In this blog post, I’ll be discussing an Exchange 2010 publishing on TMG 2010 issue. The problem was that after sometime Outlook clients were failing to access to Exchange 2010 server via RPC over HTTPS.

 

There may be many different reasons for Exchange publishing problems, but in this case everything seemed green in the “Test Rule” output that we ran on TMG server. So from TMG server perspective everything seemed good. The output I mention is similar to below one:

 

Note: This is taken from excellent tutorial written by Richard Hicks

https://www.isaserver.org/tutorials/Publishing-Exchange-Outlook-Web-App-OWA-Microsoft-Forefront-Threat-Management-Gateway-TMG-2010-Part2.html

 

So we decided to collect TMG data packager to better understand what was going on while the problem occurred. In the TMG data packager output we realized that some of the incoming TCP connections were being dropped by TMG server with the error QUOTA EXCEEDED.

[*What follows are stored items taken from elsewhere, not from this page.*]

Relaxed structures from a DFT study of interstitial H in amorphous In-Ga-Zn oxide (In:Ga:Zn = 2:1:3)

They can include metastable forms and reference structures, such as a clean host or a free molecule. Learned potentials proposed many of the starting structures, and made any amorphous part.

A periodic cell (Ga12HIn24O90Zn36, charge +1), relaxed in HSE06:
163
Lattice="12.7144 0 0 0 12.7144 0 0 0 12.7144" pbc="T T T"
O 1.761 3.252 0.086
Zn 10.169 11.008 0.123
O 12.137 11.235 0.317
O 9.095 0.023 0.58
Zn 7.723 9.184 0.618
O 11.867 1.489 0.652
Zn 12.617 9.279 0.651
Zn 9.937 1.824 0.916
Zn 5.232 11.225 0.94
O 5.825 0.328 1.055
In 3.453 4.187 1.091
Zn 10.093 7.464 1.097
O 1.765 9.291 1.078
O 1.892 0.52 1.248
O 2.293 5.949 1.158
Zn 4.598 7.403 1.168
Ga 0.133 12.684 1.228
Zn 0.237 2.983 1.341
O 9.617 9.443 1.276
O 11.744 4.577 1.421
In 7.124 5.834 1.423
O 6.53 7.833 1.38
Ga 0.411 5.992 1.518
O 12.03 7.587 1.577
O 7.076 10.647 1.746
O 5.076 5.498 1.837
In 7.554 12.699 2.131
O 9.012 6.068 2.16
O 4.273 10.47 2.5
O 9.861 2.267 2.845
Zn 2.458 1.447 2.925
O 3.606 3.319 2.967
In 2.543 9.297 2.954
O 12.29 12.412 2.961
O 6.94 1.839 3.107
O 0.984 2.77 3.104
In 10.487 4.569 3.078
O 4.336 7.897 3.116
In 6.057 9.242 3.092
O 0.509 5.671 3.398
In 9.209 10.085 3.381
Zn 10.677 0.593 3.485
Ga 4.86 6.161 3.593
Zn 12.004 7.905 3.606
O 9.033 12.172 3.56
Zn 5.143 2.245 3.73
O 7.915 8.547 3.717
Ga 8.358 2.568 3.932
In 2.095 4.495 3.939
O 3.912 0.813 3.988
O 1.107 8.371 4.051
O 10.708 6.417 4.234
O 8.718 4.342 4.337
O 6.529 5.939 4.267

Indeed, we saw that TMG server didn’t respond to some TCP SYNs and the reason was that the flood mitigation mechanism was triggered:

 

 

Normally a remote Outlook client will establish more than one TCP connection but it shouldn’t trigger flood mitigation under normal circumstances. Something in the above screen shot might have drawn your attention:

 

All incoming TCP connections come from the same source IP address: 192.168.200.1

Actually that was the key point in understanding the root cause of the problem. As per customer’s network setup, the router running in front of the TMG server (by the way, TMG server was running on a single NIC in the DMZ network) was NATting source IP address of all external systems and that was why we saw that all incoming connections were coming from the same IP address. After turning flood mitigation off on TMG server, the issue was resolved (The customer increased the limits later on but in general it looks like it doesn’t make much sense using flood mitigation since all legitimate traffic is received from the same IP address which is 192.168.200.1). I also would like to thank to Franck who helped me a lot while dealing with this issue.